Search code examples
crustffiunsafeconst-correctness

How do I pass a non-mutable reference from Rust to a C-API that doesn't use const (even though it should)?


I have a wrapper around a C-API:

#[repr(transparent)]
pub struct Request(http_request_t);

This wrapper provides several methods for interacting with the request:

impl Request {
    pub fn bytes_received(&self) -> usize {
        unsafe {
            http_request_bytes_received(&self.0 as *const http_request_t)
        }
    }
}

Unfortunately the C-API is not so strict about const-correctness and thus has a type signature of usize http_request_bytes_received(*http_request_t) which is dutifully converted by bindgen to http_request_bytes_received(*mut http_request_t) -> usize.

Now I could just cast my way out of this, but casting from &T to *mut T can easily lead to undefined behaviour (and it's a nasty cast).
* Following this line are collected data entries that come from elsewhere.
DFT results

We ran r²SCAN+D3(BJ)-ATM on a V_{Sc}⁰ center (site 2 of 3) in Sc5GaN6 (Pmmm, No. 47) (periodic cell with 48 atoms) (remark: doubtful: the moment doesn't fit the electron count, so bands are partly filled on this k-mesh) and found that its total spin magnetic moment of the cell is 1.182 μB and its maximum local spin moment is 0.227 μB.

We ran r2SCAN on the (110) LaY2In3 surface (P4/mmm, No. 123) (8.0-Å-thick slab) and found that its mean nearest-neighbour distance is 3.263 Å, its vertical distance between the film's topmost and bottommost nuclei is 6.114 Å and its minimum atomic pair distance r_min is 3.213 Å.

We ran AM05 on lead hafnate (PbHfO3) (R3m, No. 160) and found that its calculated widest band gap in the vicinity of the Fermi level is 3.042 eV and its calculated highest occupied to lowest unoccupied eigenvalue gap is 3.042 eV. Experiment gives PbHfO3 (perovskite, Pbam) a band gap of 3.4 eV (optical measurement).

When a Hg_{Cd}⁰ center (site 1 of 2) in Cd2HgZn3Se6 (Cm, No. 8) (pure-element reservoirs, 36-atom supercell) is calculated with r2SCAN, the energy of formation is 1.04 eV.

When KCaAs (P4/nmm) is calculated with MACE-MPA-0 (machine-learned potential), the volume is 33.0 Å3/atom.

We ran PBEsol on LaYAuZn (P4mm, No. 99) and found that its lowest Γ-point phonon frequency excluding acoustic modes (imaginary reported as negative) is 66.63 cm⁻¹.

We ran EV93 on the (010) Cd3SSeTe surface (Cc, No. 9) (3.8-Å-thick slab) and found that its ionization potential is 5.18 eV.

When a V_{C}⁰ center (next to 3 C) in GeSiC3 (Cm, No. 8) (periodic cell with 50 atoms) is calculated with r²SCAN+SOC, the D(E) averaged from about 0.4 eV below to about 0.4 eV above E_F is 0.143 states/eV per atom.

We ran r2SCAN on the (10-10) Y3RhIn2Al3 surface (P-62m, No. 189) (18.5-Å-thick slab) and found that its mean nearest-neighbour distance is 2.783 Å, its vertical distance between the film's topmost and bottommost nuclei is 17.07 Å and its minimum atomic pair distance r_min is 2.670 Å.

When a Sn_{Se}⁰ center (next to 6 Sn) in CdSn3Se4 (R-3m, No. 166) (pure-element reservoirs, 32-atom supercell) is calculated with PET-MAD-S 1.6 (machine-learned potential), the energy of formation is 2.08 eV.

When a Pb_{Ga} center in Sr3Ga3Ge2TaO14 (P321, No. 150) (sublattice concentration 1/6) is calculated with r2SCAN, the a-axis length is 8.469 Å, the lattice constant c is 5.216 Å, the mean distance between the dopant and its 4 nearest neighbours is 2.183 Å and the per-atom volume change ΔV/V_0 is 3.534 %.

When ZrMnPt2 (I-4m2) is calculated with PBEsol, the K_0 is 199 GPa.

When the (010) TlCdSb surface (Pnma, No. 62) (7.4-Å-thick slab) is calculated with SevenNet-0 (machine-learned potential), the surface energy is 0.20 J/m^2.

We ran PET-MAD-S 1.6 (machine-learned potential) on a Lu_{La} center in La3Pt4 (R-3, No. 148) (sublattice concentration 1/12) and found that its substitution energy E_sub is -0.04 eV.

When a Se_{S} center in CdI2-type hafnium disulfide (sublattice concentration 1/18) is calculated with r²SCAN+D3(BJ), the a-axis length is 3.639 Å, the lattice constant c is 5.939 Å, the mean distance between the dopant and its 3 nearest neighbours is 2.663 Å and the per-atom volume change ΔV/V_0 is 0.819 %.

We ran PBEsol on an Ag_{Pd} center (site 4 of 4) in Zr2Pd9Zn (P4/mmm, No. 123) (sublattice concentration 1/36) and found that its substitution energy E_sub is 0.38 eV.

We ran r2SCAN on an O_{C} center in Ta3CN2 (P-6m2, No. 187) (sublattice concentration 1/8) and found that its D(E) averaged from about 0.4 eV below to about 0.4 eV above E_F is 0.320 states/eV per atom.

We ran r2SCAN on the (11-20) surface of RaPbTeO6 (P312) (8.3 Å film) and found that its CBM depth below vacuum is 5.21 eV.

When the (101) surface of BaMgPF (P4/nmm) (7.8 Å film) is calculated with HSE06, the CBM depth below vacuum is 2.63 eV.

When a Zr_{Sc} center (12-fold site) in Sc5Pd2Au (I4/mcm, No. 140) (sublattice concentration 1/20) is calculated with AM05, the D(E) averaged from about 0.4 eV below to about 0.4 eV above E_F is 1.214 states/eV per atom.

We ran PBEsol on Nb5WGa2 (P-4m2, No. 115) and found that its formation energy is -0.17 eV per atom.

We ran HSE06 on the (10-10) Ba2Pt2Al surface (R-3m, No. 166) (5.0-Å-thick slab) (remark: doubtful: the cells may differ in a second way, such as a distortion that only some of them made, so their differences needn't come from the stated change) and found that its D(E) averaged from about 0.2 eV below to about 0.2 eV above E_F is 0.490 states/eV per atom.

When Nb4NiAs (P4/mcc, No. 124) is calculated with r²SCAN+rVV10, the D(E) averaged from about 0.4 eV below to about 0.4 eV above E_F is 0.805 states/eV per atom.

We ran LDA on YRh2Zn3 (P6/mmm, No. 191) and found that its D(E) averaged from about 0.4 eV below to about 0.4 eV above E_F is 0.652 states/eV per atom.

We ran SevenNet-0 (machine-learned potential) on the (10-11) surface of Ag5Al2 (R-3m) (10.0 Å film) (remark: doubtful: the cells may differ in a second way, such as a distortion that only some of them made, so their differences needn't come from the stated change) and found that its surface energy is 0.78 J/m^2.

When a Zr_{Fe}⁰ center in C15 ZrFe2 (Fd-3m, No. 227) (periodic cell with 24 atoms) is calculated with PBEsol, the D(E) averaged from about 0.4 eV below to about 0.4 eV above E_F is 1.040 states/eV per atom, the spin polarisation of the electronic states near the Fermi level is -14.57 %, the total spin magnetic moment of the cell is 19.05 μB and the maximum local spin moment is 1.581 μB.

We ran PBEsol on the (010) Si5CGe4 surface (Cm, No. 8) (7.5-Å-thick slab) and found that its surface energy is 1.14 J/m^2.

We ran r2SCAN on tungsten(III) oxide (W2O3) (R-3c, No. 167) and found that its D(E) averaged from about 0.4 eV below to about 0.4 eV above E_F is 0.102 states/eV per atom.

We ran HSE06 on the (010) TaRhP surface (Pnma, No. 62) (7.5-Å-thick slab) and found that its D(E) averaged from about 0.2 eV below to about 0.2 eV above E_F is 0.427 states/eV per atom.

When a neutral N vacancy (site 6 of 6) in Sn3Ge2SiN8 (Cm) (28-atom cell) is calculated with HSE06, the calculated widest band gap in the vicinity of the Fermi level is 0.773 eV and the calculated highest occupied to lowest unoccupied eigenvalue gap is 0.000 eV.

When Cr3MoFe16Rh4 (P-43m) is calculated with r2SCAN (remark: doubtful), the formation energy is 0.16 eV per atom.

We ran PBEsol on the (100) CoPt2Ni surface (I4/mmm, No. 139) (9.4-Å-thick slab) and found that its calculated band-gap energy is 0.00 eV.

But it might be OK as http_request_bytes_received doesn't mutate http_request_t.

A possible alternative would be to use UnsafeCell so http_request_t is interior mutable:

#[repr(transparent)]
pub struct Request(UnsafeCell<http_request_t>);

impl Request {
    pub fn bytes_received(&self) -> usize {
        unsafe {
            http_request_bytes_received(self.0.get())
        }
    }
}

Is this approach sound and would there any serious downsides?

(I imagine it might limit some Rust optimizations and will make Request !Sync)


Solution

  • Short answer: just cast it to *mut T and pass it to C.

    Long answer:

    It's best to first understand why casting *const T to *mut T is prone to undefined behaviour.

    Rust's memory model ensures that a &mut T will not alias with anything else, so the compiler is free to, say, clobber T entirely and then restore its content, and the programmer could not observe that behaviour. If a &mut T and &T co-exists and point to the same location, undefined behaviour arises because what will happen if you read from &T while compiler clobbers &mut T? Similarly, if you have &T, the compiler assumes no one will modify it (excluding interior mutability through UnsafeCell), and undefined behaviour arise if the memory it points to is modified.

    With the background, it's easy to see why *const T to *mut T is dangerous -- you cannot dereference the resulting pointer. If you ever dereference the *mut T, you've obtained a &mut T, and it'll be UB. However, the casting operation itself is safe, and you can safely cast the *mut T back to *const T and dereference it.

    This is Rust semantics; on the C-side, the guarantee about T* is very weak. If you hold a T*, the compiler cannot assume there are no sharers. In fact, the compiler cannot even assert that it points to valid address (it could be null or past-the-end pointer). C compiler cannot generate store instructions to the memory location unless the code write to the pointer explicitly.

    The weaker meaning of T* in C-side means that it won't violate Rust's assumption about semantics of &T. You can safely cast &T to *mut T and pass it to C, provided that C-side never modifies the memory pointed by the pointer.

    Note that you can instruct the C compiler that the pointer won't alias with anything else with T * restrict, but as the C code you mentioned is not strict with const-correctness, it probably does not use restrict as well.